I. The Practical, Remembered

The grassy, stringy idea of a nest is haphazard clumps of using what you have–think “junk drawer scavenger hunt meets beach cleanup”. Emptying your pockets to buy that soda. A taking inventory. The real science of storks building their own 2-meter-wide nest in some coastal floodplain. They don’t just happen, right?

Imagine the pressure and scrutiny of that wife. “You brought home that string? Why the hell did you choose raffia and why is it red?”

Sometimes it’s less Dwell magazine and more like Supermarket Sweep! “There’s a string! Freaking get it! I’m thirty-seven weeks!”

And yet…

There is a calm in building. In growing that round orb of a womb and needing to finally clean behind the oven while daytime TV plays in the background–maybe six episodes of Ellen.

There is a sonata, a Charlotte’s Web, a cocoon. A taking part in the communal notion that you are becoming peasant-bloused Earth Mother, cocoa butter slathered on thighs and buttocks, your holistic CD to turn the pain of childbirth into some sweet meditation.

“Just some pressure,” you will chant in singsong later, when the amnesiac hormones have done their job, making you a bit like Jason Bourne. A mere spoonful of sugar, loves…

It was all love and that dang Enya stuck on repeat.

TASK TO COMPLETE. According to the selected passage on nests and nesting, how wide is the nest that storks build in some coastal floodplain?

STORED DATA.
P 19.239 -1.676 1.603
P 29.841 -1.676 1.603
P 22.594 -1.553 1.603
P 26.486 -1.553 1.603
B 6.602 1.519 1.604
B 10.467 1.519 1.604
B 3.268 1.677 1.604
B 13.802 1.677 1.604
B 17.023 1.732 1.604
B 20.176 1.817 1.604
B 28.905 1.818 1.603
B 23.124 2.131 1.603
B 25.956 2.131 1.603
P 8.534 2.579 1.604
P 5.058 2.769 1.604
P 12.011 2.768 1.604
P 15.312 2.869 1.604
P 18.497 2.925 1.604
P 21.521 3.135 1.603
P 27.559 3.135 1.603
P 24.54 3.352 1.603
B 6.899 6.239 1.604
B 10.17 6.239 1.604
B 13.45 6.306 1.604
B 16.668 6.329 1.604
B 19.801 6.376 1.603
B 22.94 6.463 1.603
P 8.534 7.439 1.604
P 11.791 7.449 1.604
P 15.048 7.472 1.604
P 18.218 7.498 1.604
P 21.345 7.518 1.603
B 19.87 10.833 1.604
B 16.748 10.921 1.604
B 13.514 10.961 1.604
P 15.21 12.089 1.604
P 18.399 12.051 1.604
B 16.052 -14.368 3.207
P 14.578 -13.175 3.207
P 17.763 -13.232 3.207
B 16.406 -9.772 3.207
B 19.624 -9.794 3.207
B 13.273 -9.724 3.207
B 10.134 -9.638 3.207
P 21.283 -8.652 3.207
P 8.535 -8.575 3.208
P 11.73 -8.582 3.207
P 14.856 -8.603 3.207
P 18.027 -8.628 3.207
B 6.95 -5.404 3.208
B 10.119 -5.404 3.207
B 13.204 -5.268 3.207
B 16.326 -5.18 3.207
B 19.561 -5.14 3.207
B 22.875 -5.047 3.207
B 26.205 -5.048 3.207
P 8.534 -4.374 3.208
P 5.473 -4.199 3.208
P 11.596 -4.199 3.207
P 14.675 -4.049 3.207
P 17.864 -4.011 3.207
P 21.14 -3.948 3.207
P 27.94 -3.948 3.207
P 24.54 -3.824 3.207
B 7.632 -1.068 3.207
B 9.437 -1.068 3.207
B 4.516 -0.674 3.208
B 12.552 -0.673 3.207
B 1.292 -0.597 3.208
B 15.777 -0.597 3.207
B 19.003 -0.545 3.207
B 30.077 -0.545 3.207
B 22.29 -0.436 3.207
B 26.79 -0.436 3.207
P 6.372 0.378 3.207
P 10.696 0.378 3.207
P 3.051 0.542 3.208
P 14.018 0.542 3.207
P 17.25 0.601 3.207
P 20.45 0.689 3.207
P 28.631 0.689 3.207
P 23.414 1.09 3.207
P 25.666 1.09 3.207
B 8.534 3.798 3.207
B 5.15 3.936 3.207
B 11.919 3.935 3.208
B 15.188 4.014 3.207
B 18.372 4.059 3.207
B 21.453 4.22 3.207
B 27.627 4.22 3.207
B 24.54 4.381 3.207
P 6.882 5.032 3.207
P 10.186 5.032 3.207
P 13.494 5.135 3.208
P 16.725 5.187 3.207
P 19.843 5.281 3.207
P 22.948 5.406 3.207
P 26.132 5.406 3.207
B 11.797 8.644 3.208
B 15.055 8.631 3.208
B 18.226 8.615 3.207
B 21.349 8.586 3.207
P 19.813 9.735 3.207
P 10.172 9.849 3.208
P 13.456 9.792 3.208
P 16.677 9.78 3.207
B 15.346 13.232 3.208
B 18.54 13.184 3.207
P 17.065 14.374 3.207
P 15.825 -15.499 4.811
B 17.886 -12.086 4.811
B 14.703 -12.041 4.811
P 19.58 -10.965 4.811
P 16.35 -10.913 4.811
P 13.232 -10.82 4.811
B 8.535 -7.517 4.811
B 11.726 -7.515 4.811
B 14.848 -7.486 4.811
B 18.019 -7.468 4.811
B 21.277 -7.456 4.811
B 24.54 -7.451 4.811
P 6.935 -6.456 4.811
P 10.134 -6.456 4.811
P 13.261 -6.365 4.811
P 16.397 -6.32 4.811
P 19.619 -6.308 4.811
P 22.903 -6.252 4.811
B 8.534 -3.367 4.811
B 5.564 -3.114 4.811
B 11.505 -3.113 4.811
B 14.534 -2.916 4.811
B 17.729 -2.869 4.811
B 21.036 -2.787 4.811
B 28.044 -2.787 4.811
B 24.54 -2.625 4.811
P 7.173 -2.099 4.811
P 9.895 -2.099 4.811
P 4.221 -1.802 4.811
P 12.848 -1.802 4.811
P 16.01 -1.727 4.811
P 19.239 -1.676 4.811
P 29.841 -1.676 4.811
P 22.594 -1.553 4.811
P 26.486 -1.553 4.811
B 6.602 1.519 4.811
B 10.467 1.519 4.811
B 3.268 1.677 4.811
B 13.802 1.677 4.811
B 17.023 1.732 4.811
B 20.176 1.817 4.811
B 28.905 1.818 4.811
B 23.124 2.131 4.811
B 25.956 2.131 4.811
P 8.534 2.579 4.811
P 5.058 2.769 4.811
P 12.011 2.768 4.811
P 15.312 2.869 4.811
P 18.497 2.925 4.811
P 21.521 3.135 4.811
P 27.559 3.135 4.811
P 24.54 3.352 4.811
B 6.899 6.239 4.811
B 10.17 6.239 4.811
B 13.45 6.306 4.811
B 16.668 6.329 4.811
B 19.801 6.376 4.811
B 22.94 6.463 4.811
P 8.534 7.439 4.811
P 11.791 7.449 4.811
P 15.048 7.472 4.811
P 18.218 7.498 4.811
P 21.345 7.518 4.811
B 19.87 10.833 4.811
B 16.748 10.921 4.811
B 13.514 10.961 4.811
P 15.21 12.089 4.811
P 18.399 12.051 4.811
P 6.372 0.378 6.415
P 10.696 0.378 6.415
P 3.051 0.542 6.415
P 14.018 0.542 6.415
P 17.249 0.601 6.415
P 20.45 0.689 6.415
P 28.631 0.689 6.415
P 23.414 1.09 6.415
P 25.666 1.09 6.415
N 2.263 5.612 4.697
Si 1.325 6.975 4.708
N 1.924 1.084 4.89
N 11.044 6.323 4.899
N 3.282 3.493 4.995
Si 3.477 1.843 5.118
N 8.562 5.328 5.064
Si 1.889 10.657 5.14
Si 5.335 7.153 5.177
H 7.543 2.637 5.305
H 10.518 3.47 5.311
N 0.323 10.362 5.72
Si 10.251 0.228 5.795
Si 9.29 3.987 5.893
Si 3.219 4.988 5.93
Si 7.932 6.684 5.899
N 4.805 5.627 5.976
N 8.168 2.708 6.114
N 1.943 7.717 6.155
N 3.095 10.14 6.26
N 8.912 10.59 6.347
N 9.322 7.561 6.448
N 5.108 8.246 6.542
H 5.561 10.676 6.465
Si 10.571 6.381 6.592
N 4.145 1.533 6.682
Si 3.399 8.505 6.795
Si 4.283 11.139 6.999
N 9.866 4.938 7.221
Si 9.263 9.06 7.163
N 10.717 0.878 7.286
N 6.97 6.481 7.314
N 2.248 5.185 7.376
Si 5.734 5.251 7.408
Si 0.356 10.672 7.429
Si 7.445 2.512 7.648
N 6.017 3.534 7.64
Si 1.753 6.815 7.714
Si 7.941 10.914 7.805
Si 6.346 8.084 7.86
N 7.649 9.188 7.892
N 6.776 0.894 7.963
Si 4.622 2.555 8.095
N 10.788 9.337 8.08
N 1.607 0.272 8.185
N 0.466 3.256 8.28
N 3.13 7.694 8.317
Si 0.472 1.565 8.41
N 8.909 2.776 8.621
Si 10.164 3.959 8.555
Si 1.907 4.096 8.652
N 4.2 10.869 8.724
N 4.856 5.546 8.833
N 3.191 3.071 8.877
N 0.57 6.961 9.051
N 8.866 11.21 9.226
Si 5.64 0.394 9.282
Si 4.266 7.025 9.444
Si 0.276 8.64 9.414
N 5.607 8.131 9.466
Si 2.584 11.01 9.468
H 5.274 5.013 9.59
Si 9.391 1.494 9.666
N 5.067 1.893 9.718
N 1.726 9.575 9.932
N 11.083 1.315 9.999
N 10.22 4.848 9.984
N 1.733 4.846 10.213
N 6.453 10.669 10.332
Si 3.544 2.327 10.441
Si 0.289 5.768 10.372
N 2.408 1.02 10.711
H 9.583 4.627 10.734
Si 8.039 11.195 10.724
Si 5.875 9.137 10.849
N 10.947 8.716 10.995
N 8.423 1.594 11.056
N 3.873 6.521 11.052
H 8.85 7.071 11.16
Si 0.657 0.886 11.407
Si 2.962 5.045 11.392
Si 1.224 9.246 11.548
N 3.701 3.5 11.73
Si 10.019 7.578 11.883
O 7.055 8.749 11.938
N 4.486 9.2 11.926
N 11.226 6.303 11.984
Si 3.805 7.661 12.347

SOLUTION FOR THIS EXERCISE. 2 meters wide